Story highlights
Demolition of mosque in 1992 sparked rioting that left 2,000 dead
Court decrees trial of alleged conspirators must conclude within two years
Three senior figures within India’s ruling party will be prosecuted for alleged criminal conspiracy over the 1992 demolition of a mosque in northern India, the country’s Supreme Court ruled Wednesday.
L.K. Advani, Uma Bharti, and Murli Manohar Joshi of the Bharatiya Janata Party (BJP) will stand trial in the case.
They and five other Hindu leaders – two of whom are now dead – are accused of taking part in a 1990 criminal conspiracy to demolish the Babri Masjid in the northern town of Ayodhya.
It was torn down in December 1992 by a mob of Hindus, many using crowbars or bare hands.
The court ruling came after the Central Board of Investigation (CBI) told India’s top court on April 6 that Advani and the other accused had not faced conspiracy charges due to technical reasons.
According to the Supreme Court ruling, the crimes, which were allegedly committed nearly 25 years ago, shook “the secular fabric of the Constitution of India.”
“The accused persons have not been brought to book largely because of the conduct of the CBI in not pursuing the prosecution of the aforesaid alleged offenders in a joint trial, and because of technical defects which were easily curable, but which were not cured by the State Government,” it read.
“What is being done by us today is only to remedy what was expected by the Allahabad High Court to have been done shortly after its Judgment dated 12th February, 2001,” it said.
The Supreme Court ruled that the trial must conclude within two years.
The decision will come as a blow to the Hindu nationalist BJP, which wants to build a temple on the site.
The BJP issued a statement Thursday saying essentially nothing had changed.

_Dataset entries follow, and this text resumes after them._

Relaxed structures: amorphous Co80Zr13W7

A learned potential made each cell by melting and quenching, and DFT then relaxed it at 0 K.

A cell of the glass, with its volume free (80 Co, 7 W and 13 Zr atoms), relaxed in r2SCAN:
100
Lattice="10.8064 0 0 0 10.8064 0 0 0 10.8064" pbc="T T T"
Zr 2.863 4.357 0.03
Co 1.037 0.077 0.374
Co 5.532 7.798 0.503
Co 8.03 0.809 0.626
Co 3.643 0.936 0.57
Co 8.967 9.093 0.776
Co 10.102 7.078 0.866
Co 1.359 2.385 1.215
W 0.147 4.544 1.187
Co 1.664 6.688 1.218
Zr 3.159 9.102 1.236
W 6.028 10.081 1.179
Co 5.739 1.86 1.411
Co 4.903 3.952 1.603
Co 8.667 5.357 1.615
Co 6.31 5.817 1.75
Co 3.989 6.277 1.684
Co 9.315 2.824 1.928
Co 7.743 7.632 2.039
Co 0.663 8.707 2.225
Zr 9.925 0.292 2.335
Co 1.94 0.372 2.536
Co 3.319 2.483 2.582
Co 2.276 4.638 2.722
W 7.227 3.671 2.78
Co 7.694 9.727 2.92
Co 7.307 1.159 3.036
W 4.506 0.296 3.136
Co 0.138 6.289 3.102
Zr 5.308 8.168 3.339
Co 2.557 7.015 3.368
Co 9.527 8.355 3.571
Co 9.629 4.538 3.708
Co 5.3 2.589 3.845
Co 7.56 6.194 3.812
Zr 0.776 2.585 3.86
Co 2.603 9.284 3.866
Zr 4.762 5.172 4.056
Co 0.464 10.173 4.256
Co 9.06 2.188 4.372
Co 0.823 7.86 4.683
Co 6.321 10.338 4.749
Co 2.419 0.774 4.938
Co 3.189 3.146 5.024
Co 8.771 10.63 5.005
Co 7.594 4.214 5.083
Co 7.678 8.379 5.084
Zr 1.604 5.253 5.417
Co 4.176 9.906 5.374
W 6.925 1.792 5.494
Zr 9.357 6.384 5.803
Co 3.188 7.587 5.785
Co 9.794 3.807 6.002
Co 5.505 8.012 5.988
Co 0.115 0.515 6.15
Co 5.408 3.641 6.139
Co 10.055 8.936 6.128
Co 4.55 1.253 6.157
Co 1.78 9.453 6.189
Co 6.592 5.937 6.329
Co 4.167 5.66 6.541
Co 0.879 2.754 6.749
Co 9.006 1.632 6.8
Co 0.883 7.307 7.062
Co 2.247 0.719 7.326
Co 7.587 3.632 7.328
Co 7.718 7.917 7.392
Zr 6.441 10.325 7.441
Co 3.834 9.581 7.544
Zr 3.259 3.282 7.741
Co 0.039 5.231 7.741
Co 9.084 10.253 7.729
Co 5.995 2.21 8.053
Co 2.593 5.811 8.243
Co 0.631 9.8 8.203
Co 8.007 5.686 8.279
Co 0.087 1.283 8.445
Co 9.561 3.36 8.39
Co 5.604 4.593 8.361
Zr 5.317 7.369 8.533
Co 2.383 8.147 8.541
Co 4.185 0.879 8.695
Zr 9.796 7.833 8.921
Co 8.187 1.292 8.994
Co 0.871 3.726 9.339
Co 2.515 10.254 9.532
Co 2.138 1.78 9.73
Co 0.951 6.216 9.833
Co 7.404 9.388 9.806
Co 4.756 9.624 9.809
Co 9.611 5.142 9.986
Co 9.825 10.503 10.01
Co 6.102 0.843 10.055
Co 4.777 2.775 10.141
Co 5.248 5.447 10.427
Co 3.308 7.083 10.356
Zr 7.359 3.571 10.5
W 7.609 6.77 10.502
W 10.111 2.165 10.615
Co 0.93 8.598 10.565

A cell of the glass, with its volume free (80 Co, 7 W and 13 Zr atoms), relaxed in r2SCAN:
100
Lattice="10.805 0 0 0 10.805 0 0 0 10.805" pbc="T T T"
Co 0.555 6.938 0.027
Co 6.365 10.741 0.088
Zr 2.201 9.046 0.699
Zr 8.596 7.002 0.806
Co 4.714 1.697 0.942
Co 7.035 2.54 0.934
Co 3.978 5.292 0.91
Co 2.403 0.816 1.033
W 0.232 3.786 1.215
Co 8.624 9.91 1.256
Co 6.594 8.67 1.424
Co 9.255 1.671 1.523
Co 8.697 4.22 1.607
Co 4.551 7.483 1.73
Co 0.053 10.613 1.73
Co 2.875 3.392 1.802
Co 4.343 10.13 1.828
Co 6.413 5.291 1.927
Co 0.043 8.302 2.144
Zr 1.94 6.164 2.261
Co 0.926 1.807 2.457
Co 5.185 3.414 2.497
Zr 6.567 0.563 2.613
Co 10.263 5.924 2.619
Co 3.677 1.529 3.148
Co 2.205 10.612 3.192
Co 7.435 3.109 3.31
Co 4.404 5.797 3.344
Co 9.093 0.494 3.472
Zr 8.606 8.676 3.467
Co 5.686 8.991 3.503
Co 1.312 3.97 3.567
Co 8.252 5.46 3.612
Co 6.494 6.923 3.791
Zr 3.212 8.445 3.973
Zr 9.86 2.901 4.075
Co 3.572 3.711 4.219
Co 0.204 10.519 4.157
Co 0.384 8.184 4.416
Co 5.985 4.616 4.57
Co 5.68 2.203 4.651
Co 4.57 10.719 4.658
Co 1.429 1.771 4.803
Co 2.623 5.787 4.922
Co 7.511 0.511 5.083
Zr 0.032 5.66 5.174
Co 8.685 7.128 5.465
Co 4.749 7.03 5.578
Co 8.345 4.352 5.654
Co 9.408 9.58 5.818
Zr 6.595 8.997 5.899
W 3.577 1.924 5.995
Co 10.098 0.951 6.055
Co 1.865 3.773 6.116
Co 1.984 7.538 6.177
Zr 1.707 10.11 6.339
Co 8.114 2.177 6.483
Co 6.209 3.379 6.627
W 4.167 4.907 6.647
W 6.842 5.977 6.623
Co 4.172 9.235 6.609
Co 5.762 0.819 6.703
Co 10.325 3.485 6.84
Co 10.631 7.886 6.872
Co 9.407 5.843 7.449
Co 7.965 10.789 7.546
W 1.167 1.719 7.625
Co 8.256 8.25 7.642
Co 3.362 7.021 7.77
Co 3.73 0.546 8.031
Co 4.245 2.942 8.057
Co 8.309 3.98 8.233
Zr 1.239 5.542 8.191
Co 9.464 1.733 8.328
W 10.239 10.125 8.295
W 5.606 7.457 8.37
Co 5.859 9.982 8.534
Co 6.018 4.694 8.635
Co 1.317 8.299 8.833
Co 3.457 9.14 8.82
Zr 6.476 1.935 9.069
Co 7.776 6.375 9.099
Co 9.892 7.492 9.125
Co 3.873 5.116 9.209
Co 0.234 3.359 9.281
Co 1.731 10.674 9.376
Co 7.612 8.877 9.854
Zr 2.707 2.604 10.001
Co 9.816 5.2 10.045
Co 8.595 0.426 10.173
Co 3.203 7.06 10.199
Co 4.091 0.091 10.251
Co 9.006 2.843 10.327
Co 0.153 1.193 10.496
Co 7.424 4.57 10.516
Co 5.003 8.735 10.557
Co 10.368 9.291 10.587
Co 5.235 3.726 10.694
Co 1.839 4.973 10.686
Co 5.81 6.457 10.678

A cell of the glass, with its volume free (80 Co, 7 W and 13 Zr atoms), relaxed in r2SCAN:
100
Lattice="10.8116 0 0 0 10.8116 0 0 0 10.8116" pbc="T T T"
Zr 1.208 4.877 0.069
Co 1.729 1.933 0.199
Co 8.025 3.051 0.256
Co 5.127 8.781 0.329
Co 7.578 8.097 0.447
W 9.741 6.856 0.632
Co 5.196 0.375 0.73
Co 7.465 5.457 0.779
Co 0.149 8.986 0.974
Co 5.669 2.931 1.063
Co 7.343 1.11 1.234
Co 9.1 10.307 1.168
Co 3.245 3.439 1.321
Co 9.59 4.291 1.387
Co 1.479 7.08 1.382
Co 4.947 5.224 1.52
Co 9.742 1.783 1.647
Co 0.868 0.444 1.88
Co 6.792 9.869 2.067
Co 0.971 3.099 2.164
Co 3.692 7.385 2.165
Zr 3.374 1.079 2.254
Zr 6.23 7.367 2.568
Co 7.653 2.826 2.679
Co 8.683 8.598 2.724
Co 4.558 9.637 2.653
Co 0.331 5.447 2.755
W 1.99 9.026 2.834
Co 6.775 4.816 2.931
W 2.849 5.145 2.893
Co 8.818 6.092 2.9
Co 10.741 7.636 3.183
Co 5.885 1.069 3.305
Co 4.871 3.403 3.325
Co 10.568 10.05 3.432
Co 9.688 3.52 3.586
Zr 8.44 0.61 4.007
Co 0.355 1.651 4.008
Co 2.676 2.608 3.991
Co 1.988 0.032 4.496
Co 6.449 9.462 4.495
Co 0.98 4.053 4.557
Co 8.251 4.831 4.808
Co 1.951 6.491 4.775
Co 7.605 7.14 4.851
Zr 3.994 8.215 4.851
Co 4.2 0.212 4.99
Co 9.323 8.695 4.986
Co 7.211 2.798 5.071
Co 1.052 8.634 5.133
Co 3.247 4.407 5.289
Zr 5.608 5.173 5.261
Co 4.749 2.478 5.482
Zr 10.316 6.126 5.548
Co 6.354 0.723 5.817
W 9.931 2.965 6.03
Zr 10.589 0.033 6.251
Zr 2.072 2.153 6.487
Co 6.084 7.605 6.496
Co 7.843 9.605 6.518
Co 3.713 6.303 6.701
Co 1.552 4.9 6.835
Co 8.407 1.274 6.926
Co 5.328 9.692 6.875
Co 10.438 8.409 7.063
Co 1.656 7.366 7.201
Zr 2.741 9.833 7.177
Zr 7.987 4.914 7.303
Co 8.34 7.469 7.325
Co 6.359 2.687 7.424
Co 4.544 1.153 7.535
W 4.172 3.893 7.759
Co 10.631 4.101 8.149
Co 6.853 0.118 8.18
Co 5.578 6.096 8.181
Co 10.678 1.592 8.376
Co 10.291 6.44 8.577
Co 8.526 2.788 8.673
Co 4.018 7.933 8.667
Co 2.542 5.814 8.756
Co 6.369 8.474 8.822
Co 0.784 9.507 8.811
Co 2.127 0.812 8.851
Co 1.919 3.304 8.889
Zr 9.139 9.178 9.28
Co 4.739 10.378 9.259
Co 7.851 6.623 9.437
W 6.315 4.183 9.623
Co 6.407 1.672 9.785
Co 1.125 7.524 9.806
W 3.954 2.091 9.922
Co 9.169 4.8 9.903
Co 8.777 0.952 10.037
Co 4.013 4.648 10.224
Co 0.169 0.284 10.396
Co 10.427 2.781 10.409
Co 6.968 10.182 10.413
Co 5.674 6.622 10.523
Co 3.34 6.893 10.728
Zr 2.669 9.739 10.807

A cell of the glass, with its volume free (80 Co, 7 W and 13 Zr atoms), relaxed in r2SCAN:
100
Lattice="10.811 0 0 0 10.811 0 0 0 10.811" pbc="T T T"
Co 1.835 3.002 0.076
Co 7.923 4.359 0.111
Co 0.922 5.244 0.158
Co 9.755 6.569 0.338
Co 2.613 6.978 0.439
Co 8.616 8.628 0.463
Co 7.626 0.084 0.647
Zr 4.497 3.18 0.613
Zr 0.738 9.096 0.737
W 4.94 6.159 1.011
Co 3.547 9.05 1.031
Co 6.927 2.337 1.158
Zr 6.141 8.763 1.303
Co 9.237 2.165 1.432
Co 4.778 0.511 1.614
Co 2.641 4.854 1.643
Co 7.591 6.548 1.559
Co 0.845 1.222 1.814
Co 9.546 10.61 1.887
W 9.528 4.943 2.137
Co 0.771 6.39 2.129
Co 6.558 4.581 2.155
Co 0.728 3.529 2.266
Co 2.935 2.35 2.525
Co 2.622 10.512 2.589
Zr 9.271 8.119 2.859
Co 5.499 2.544 3.133
Co 4.344 4.617 3.141
Zr 7.014 0.412 3.212
Co 8 3.178 3.221
Zr 3.327 7.198 3.175
Co 1.121 8.239 3.381
Co 4.802 9.456 3.415
Co 5.826 6.531 3.484
Co 0.431 10.343 3.539
Co 9.775 1.488 3.568
Co 8.028 5.768 3.876
Co 4.134 0.868 4.033
Co 6.832 8.491 4.184
Co 10.091 3.688 4.266
W 1.979 4.602 4.327
W 10.723 6.113 4.504
Co 6.218 4.25 4.635
Zr 1.378 1.789 4.744
Co 3.934 3.102 4.878
Co 7.918 2.211 5.194
Zr 9.11 10.39 5.158
Co 0.114 8.595 5.38
Zr 2.747 9.683 5.4
Co 4.123 5.615 5.486
Co 2.107 7.181 5.488
Co 8.746 7.505 5.478
Co 4.785 7.896 5.505
Co 5.781 1.782 5.626
Co 5.386 10.299 5.667
Co 6.566 6.326 5.795
Co 9.936 2.014 6.229
Zr 8.579 4.637 6.221
Co 3.462 1.368 6.531
Co 0.319 4.005 6.482
Co 6.942 8.668 6.489
Co 0.616 10.718 6.577
Co 2.665 3.59 6.838
Co 7.277 0.193 6.878
Co 10.483 6.818 6.987
Co 1.729 5.7 7.11
Zr 5.343 3.871 7.191
Co 1.294 8.479 7.437
Co 9.475 9.161 7.391
Co 3.42 7.381 7.528
Co 7.619 2.312 7.638
Co 8.152 7.009 7.728
Co 4.808 9.213 7.712
Co 5.748 6.757 7.9
Co 9.45 0.645 8.009
Co 5.318 0.944 8.019
Co 2.88 10.623 8.146
W 1.188 1.72 8.205
Co 9.758 3.044 8.43
Co 7.632 4.703 8.534
Co 1.179 4.074 8.822
Co 3.563 2.328 8.936
W 9.894 5.458 8.937
Zr 7.127 9.375 9.045
Co 0.675 10.105 8.98
Co 1.1 6.922 9.245
Zr 3.333 5.319 9.333
Co 9.815 8.033 9.295
Co 6.307 2.944 9.499
Co 2.691 8.654 9.488
Co 5.783 5.202 9.795
Co 4.824 7.67 9.843
Co 4.489 10.071 9.926
Co 8.386 1.831 9.962
Co 7.483 6.773 10.046
Co 9.412 10.318 10.021
Co 5.799 0.944 10.357
Co 10.795 1.288 10.397
W 2.523 0.62 10.736
Co 10.195 3.592 10.73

“This is almost akin to a status quo. Since 1993 this case has been going on,” Sambit Patra, BJP spokesperson told CNN.
“As far as the criminal conspiracy case is concerned, it had gone to the trial court, it had gone to the High Court as well and now the Supreme Court has redirected back to the trial court.”
Destruction of mosque led to revenge attacks
The Babri Masjid was built on a disputed site in Ayodhya in the 16th century and the town has been a religious flashpoint for more than 400 years.
Some Hindus believe it is where Lord Rama, one of the most revered deities in Hinduism, was born. Muslims claim the land because the mosque was built there in 1528.
The 1992 demolition sparked religious riots across the country in which more than 2,000 people died.
Dozens of temples and mosques were also targeted in a series of revenge attacks by Hindu and Muslim mobs.
The violence was some of worst seen in India since the bloody clashes that accompanied partition following independence in 1947.
Last month, Prime Minister Narendra Modi appointed the polarizing Hindu priest-turned-politician Yogi Adityanath as chief minister of Uttar Pradesh, where Ayodhya is, raising concerns about the country’s direction.
Modi, a member of BJP, has himself been criticized for being complicit in a separate spate of violence in the state of Gujarat in 2002, in which more than 1,000 people were killed. Modi was at that time the chief minister of the state.
He was accused of not having done enough to halt the anti-Muslim violence, though a Supreme Court-ordered investigation absolved him of blame in 2013.